[[ PAGE EXCERPT open ]]

Re: [PATCH RFC] vhost: basic device IOTLB support

Jason Wang <jasowang@xxxxxxxxxx> · Mon, 4 Jan 2016 14:08:15 +0800

On 12/31/2015 07:17 PM, Michael S. Tsirkin wrote:
> On Thu, Dec 31, 2015 at 03:13:45PM +0800, Jason Wang wrote:
>> This patch tries to implement an device IOTLB for vhost. This could be
>> used with for co-operation with userspace(qemu) implementation of
>> iommu for a secure DMA environment in guest.
>>
>> The idea is simple. When vhost meets an IOTLB miss, it will request
>> the assistance of userspace to do the translation, this is done
>> through:
>>
>> - Fill the translation request in a preset userspace address (This
>>   address is set through ioctl VHOST_SET_IOTLB_REQUEST_ENTRY).

[[ PAGE EXCERPT closed ]]

→ **YOUR OBJECTIVE**:
According to the email thread on device IOTLB support for vhost, which ioctl is used to set the preset userspace address?

[[ GIVEN ENTRIES open ]]

Output of a DFT surrogate for possibly hypothetical materials (not calculations)

Crystal; Space group; Theory; L* value
cobalt nickel carbide (Co2Ni9C); P4/mmm; ML-r²SCAN; 84.4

Machine-learning estimates for possibly hypothetical materials (not simulated directly):

Calculations on the (10-11) surface of LiAgS (R-3m) with ML-r²SCAN yield a VBM depth below vacuum of 4.51 eV. Calculations on the (11-1) surface of Cd5In2S8 (P-1) with ML-r2SCAN+rVV10 yield a VBM depth below vacuum of 6.30 eV. With ML-r²SCAN, we obtain for a (100) slab of cubic Mg₂O₈Si₃ (P4₃32) a VBM depth below vacuum of 6.52 eV. With ML-r2SCAN+U, we obtain for a (101̄) slab of monoclinic double perovskite MnO₆Sr₂Te a VBM depth below vacuum of 4.85 eV. Calculations on a (12̄0) slab of triclinic Ca₄Fe₉O₁₇ (P1) with ML-r2SCAN+U yield a VBM depth below vacuum of 4.61 eV. With ML-r²SCAN, we obtain for a (010) slab of orthorhombic dicalcium cuprate (Ca₂CuO₃) (Immm) a VBM depth below vacuum of 3.95 eV. Calculations on the (001) surface of Al2HfO5 (I41/amd) with ML-r²SCAN yield a VBM depth below vacuum of 6.95 eV. With ML-r²SCAN, we obtain for the (001) surface of MgRh2SnO6 (Cmcm) a VBM depth below vacuum of 4.55 eV.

[[ GIVEN ENTRIES closed ]]

→ **RESPONSE TO THIS EXERCISE**:
VHOST_SET_IOTLB_REQUEST_ENTRY